In this example, do you mean the relationship between value added time versus number of parallel projects remains the same, i.e. it peaks at 65% when they work on 1-2 projects? I wonder how/what mechanism was used to derive this?
How does your model work for organizations of different sizes? what if for situations where some might work on more than 7 projects? How do you measure/benchmark as “value-added time” of an employee?
Thanks …
John Carter
Hi Evi,
Thanks for the comments. Yes, the numbers indicate the number of engineers working on a given range of projects at the same time (15 engineers working on two projects at the same time). I have found this to be true at Bose where I was Chief Engineer and for other consulting clients. If you want more detail, the mechanism used to derive this is explained in the literature (see “Revolutionizing Product Development” by Wheelwright), p. 90-91 and elsewhere in published papers.
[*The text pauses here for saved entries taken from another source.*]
Relaxed structures from a DFT study of SiF2CH3 adsorbed on Ru(0001)

They can include metastable forms and reference structures, such as a clean host or a free molecule. Learned potentials proposed many of the starting structures, and made any amorphous part.

A slab (CF2H3Ru64Si), relaxed in rev-vdW-DF2 with the first 32 atoms held:
71
Lattice="10.8425 0 0 -5.4212 9.3898 0 0 0 25" pbc="T T F"
Ru 0 1.565 6
Ru 2.711 1.565 6
Ru 5.421 1.565 6
Ru 8.132 1.565 6
Ru -1.355 3.912 6
Ru 1.355 3.912 6
Ru 4.066 3.912 6
Ru 6.777 3.912 6
Ru -2.711 6.26 6
Ru 0 6.26 6
Ru 2.711 6.26 6
Ru 5.421 6.26 6
Ru -4.066 8.607 6
Ru -1.355 8.607 6
Ru 1.355 8.607 6
Ru 4.066 8.607 6
Ru 1.355 0.783 8.138
Ru 4.066 0.783 8.138
Ru 6.777 0.783 8.138
Ru 9.487 0.783 8.138
Ru 0 3.13 8.138
Ru 2.711 3.13 8.138
Ru 5.421 3.13 8.138
Ru 8.132 3.13 8.138
Ru -1.355 5.477 8.138
Ru 1.355 5.477 8.138
Ru 4.066 5.477 8.138
Ru 6.777 5.477 8.138
Ru -2.711 7.825 8.138
Ru 0 7.825 8.138
Ru 2.711 7.825 8.138
Ru 5.421 7.825 8.138
Ru 5.428 6.25 10.245
Ru 4.067 8.606 10.243
Ru 0.005 1.56 10.271
Ru 2.719 1.562 10.279
Ru 5.423 1.558 10.275
Ru 8.139 1.566 10.274
Ru -1.346 3.91 10.271
Ru 1.364 3.909 10.267
Ru 4.071 3.908 10.273
Ru 6.788 3.905 10.274
Ru -2.706 6.256 10.271
Ru 0.008 6.257 10.267
Ru 2.721 6.257 10.263
Ru -4.062 8.602 10.276
Ru -1.346 8.604 10.28
Ru 1.359 8.601 10.274
Ru 4.091 0.794 12.332
Ru 6.779 0.78 12.332
Ru 9.471 0.781 12.325
Ru 0 3.141 12.326
Ru 2.723 3.143 12.331
Ru 5.424 3.128 12.334
Ru 8.139 3.131 12.334
Ru -1.343 5.467 12.325
Ru 1.359 5.478 12.332
Ru 4.072 5.481 12.33
Ru 6.771 5.455 12.324
Ru 0.022 7.822 12.331
Ru 2.721 7.823 12.329
Ru 1.36 0.814 12.352
Ru -2.68 7.808 12.353
Ru 5.426 7.823 12.369
Si -4.632 8.262 14.566
F 1.075 0.5 14.802
F -3.058 7.732 14.773
H 5.221 6.601 16.092
C 5.314 7.696 16.096
H 4.303 8.126 16.122
H 5.864 8.009 16.997

A slab (CF2H3Ru64Si), relaxed in rev-vdW-DF2 with the first 32 atoms held:
71
Lattice="10.8425 0 0 -5.4212 9.3898 0 0 0 25" pbc="T T F"
Ru 0 1.565 6
Ru 2.711 1.565 6
Ru 5.421 1.565 6
Ru 8.132 1.565 6
Ru -1.355 3.912 6
Ru 1.355 3.912 6
Ru 4.066 3.912 6
Ru 6.777 3.912 6
Ru -2.711 6.26 6
Ru 0 6.26 6
Ru 2.711 6.26 6
Ru 5.421 6.26 6
Ru -4.066 8.607 6
Ru -1.355 8.607 6
Ru 1.355 8.607 6
Ru 4.066 8.607 6
Ru 1.355 0.783 8.138
Ru 4.066 0.783 8.138
Ru 6.777 0.783 8.138
Ru 9.487 0.783 8.138
Ru 0 3.13 8.138
Ru 2.711 3.13 8.138
Ru 5.421 3.13 8.138
Ru 8.132 3.13 8.138
Ru -1.355 5.477 8.138
Ru 1.355 5.477 8.138
Ru 4.066 5.477 8.138
Ru 6.777 5.477 8.138
Ru -2.711 7.825 8.138
Ru 0 7.825 8.138
Ru 2.711 7.825 8.138
Ru 5.421 7.825 8.138
Ru 8.137 1.555 10.244
Ru -1.344 3.913 10.244
Ru 0.004 1.563 10.265
Ru 2.716 1.562 10.266
Ru 5.43 1.561 10.271
Ru 1.366 3.908 10.274
Ru 4.069 3.908 10.279
Ru 6.786 3.907 10.276
Ru -2.703 6.255 10.271
Ru 0.007 6.26 10.271
Ru 2.723 6.253 10.277
Ru 5.427 6.259 10.279
Ru -4.061 8.604 10.266
Ru -1.352 8.605 10.271
Ru 1.359 8.602 10.271
Ru 4.075 8.601 10.274
Ru 1.355 0.783 12.332
Ru 4.059 0.772 12.326
Ru 6.787 0.761 12.324
Ru 9.487 0.788 12.328
Ru -0.005 3.128 12.328
Ru 2.695 3.128 12.331
Ru -1.332 5.48 12.324
Ru 1.359 5.474 12.333
Ru 4.048 5.488 12.33
Ru -2.704 7.837 12.326
Ru 0 7.825 12.332
Ru 2.715 7.823 12.333
Ru 5.415 7.839 12.331
Ru 5.395 3.113 12.353
Ru 8.137 3.127 12.37
Ru 6.778 5.509 12.353
Si 7.351 3.583 14.562
F 5.788 3.032 14.785
F 7.043 5.211 14.783
H 8.383 1.964 16.108
C 8.267 3.057 16.095
H -1.574 3.509 16.108
H 7.715 3.373 16.994

A slab (CF2H3Ru64Si), relaxed in rev-vdW-DF2 with the first 32 atoms held:
71
Lattice="10.8425 0 0 -5.4212 9.3898 0 0 0 25" pbc="T T F"
Ru 0 1.565 6
Ru 2.711 1.565 6
Ru 5.421 1.565 6
Ru 8.132 1.565 6
Ru -1.355 3.912 6
Ru 1.355 3.912 6
Ru 4.066 3.912 6
Ru 6.777 3.912 6
Ru -2.711 6.26 6
Ru 0 6.26 6
Ru 2.711 6.26 6
Ru 5.421 6.26 6
Ru -4.066 8.607 6
Ru -1.355 8.607 6
Ru 1.355 8.607 6
Ru 4.066 8.607 6
Ru 1.355 0.783 8.138
Ru 4.066 0.783 8.138
Ru 6.777 0.783 8.138
Ru 9.487 0.783 8.138
Ru 0 3.13 8.138
Ru 2.711 3.13 8.138
Ru 5.421 3.13 8.138
Ru 8.132 3.13 8.138
Ru -1.355 5.477 8.138
Ru 1.355 5.477 8.138
Ru 4.066 5.477 8.138
Ru 6.777 5.477 8.138
Ru -2.711 7.825 8.138
Ru 0 7.825 8.138
Ru 2.711 7.825 8.138
Ru 5.421 7.825 8.138
Ru 5.428 1.555 10.246
Ru 4.067 3.911 10.243
Ru 0.008 1.562 10.267
Ru 2.721 1.563 10.263
Ru 8.136 1.562 10.271
Ru -1.346 3.909 10.28
Ru 1.359 3.907 10.274
Ru 6.78 3.908 10.276
Ru -2.702 6.257 10.279
Ru 0.002 6.253 10.275
Ru 2.718 6.261 10.274
Ru 5.426 6.255 10.271
Ru -4.057 8.604 10.266
Ru -1.35 8.603 10.273
Ru 1.367 8.6 10.274
Ru 4.076 8.605 10.271
Ru 1.359 0.783 12.333
Ru 4.072 0.787 12.33
Ru 6.771 0.761 12.324
Ru 9.5 0.772 12.325
Ru 0.022 3.128 12.331
Ru 2.721 3.128 12.329
Ru -1.329 5.489 12.332
Ru 1.358 5.475 12.332
Ru 4.05 5.476 12.325
Ru -2.698 7.839 12.331
Ru 0.003 7.823 12.334
Ru 2.718 7.826 12.334
Ru 5.422 7.836 12.326
Ru 5.426 3.129 12.37
Ru 8.163 3.113 12.352
Ru 6.781 5.51 12.352
Si 6.21 3.574 14.565
F 7.781 3.037 14.774
F 6.507 5.202 14.796
H 5.204 1.935 16.109
C 5.308 3.03 16.099
H 4.301 3.47 16.116
H 5.857 3.35 16.998

A slab (CF2H3Ru64Si), relaxed in rev-vdW-DF2 with the first 32 atoms held:
71
Lattice="10.8425 0 0 -5.4212 9.3898 0 0 0 25" pbc="T T F"
Ru 0 1.565 6
Ru 2.711 1.565 6
Ru 5.421 1.565 6
Ru 8.132 1.565 6
Ru -1.355 3.912 6
Ru 1.355 3.912 6
Ru 4.066 3.912 6
Ru 6.777 3.912 6
Ru -2.711 6.26 6
Ru 0 6.26 6
Ru 2.711 6.26 6
Ru 5.421 6.26 6
Ru -4.066 8.607 6
Ru -1.355 8.607 6
Ru 1.355 8.607 6
Ru 4.066 8.607 6
Ru 1.355 0.783 8.138
Ru 4.066 0.783 8.138
Ru 6.777 0.783 8.138
Ru 9.487 0.783 8.138
Ru 0 3.13 8.138
Ru 2.711 3.13 8.138
Ru 5.421 3.13 8.138
Ru 8.132 3.13 8.138
Ru -1.355 5.477 8.138
Ru 1.355 5.477 8.138
Ru 4.066 5.477 8.138
Ru 6.777 5.477 8.138
Ru -2.711 7.825 8.138
Ru 0 7.825 8.138
Ru 2.711 7.825 8.138
Ru 5.421 7.825 8.138
Ru 8.147 1.568 10.237
Ru 0.012 1.559 10.275
Ru 2.709 1.559 10.276
Ru 5.429 1.561 10.265
Ru -1.349 3.912 10.273
Ru 1.365 3.911 10.277
Ru 4.074 3.909 10.269
Ru 6.782 3.903 10.268
Ru -2.704 6.259 10.268
Ru 0.002 6.251 10.275
Ru 2.717 6.256 10.27
Ru 5.426 6.255 10.268
Ru -4.056 8.602 10.268
Ru -1.35 8.603 10.282
Ru 1.362 8.603 10.264
Ru 4.066 8.605 10.268
Ru 1.339 0.776 12.332
Ru 4.045 0.804 12.349
Ru 9.483 0.779 12.326
Ru 0.005 3.128 12.333
Ru 2.707 3.138 12.327
Ru 5.433 3.147 12.331
Ru 8.13 3.124 12.328
Ru -1.365 5.46 12.331
Ru 1.363 5.465 12.329
Ru 4.066 5.474 12.332
Ru 6.777 5.477 12.331
Ru -2.73 7.809 12.329
Ru 0.009 7.79 12.349
Ru 2.734 7.821 12.331
Ru 5.423 7.822 12.331
Ru 6.778 0.777 12.37
Si 5.987 0.328 14.565
F 4.421 0.87 14.785
F 0.268 8.089 14.794
H 7.909 0.431 16.109
C 6.901 0.87 16.093
H 7.004 1.965 16.104
H 6.353 0.549 16.993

It was derived by studies of several organizations surveying engineers and team members doing typical new product development efforts of ~10-100 team members for projects lasting 9-18 months or so. Non valued added time was attending non project related meetings, coordination, tracking information, and administration.
Obviously, this model has its limits – for example if the development efforts are outsourced, and relatively trivial, then an engineer can work on more than 2 or 3 at a time. However, it should work with organizations with engineering teams from 10-10,000. The model breaks down with either very small organizations, or where project complexity is very low.
Regardless, this kind of analysis can be very helpful to understand – if overload is a problem – how to characterize efficiency and provide benchmarks if your organization has similar scope and complexity of development.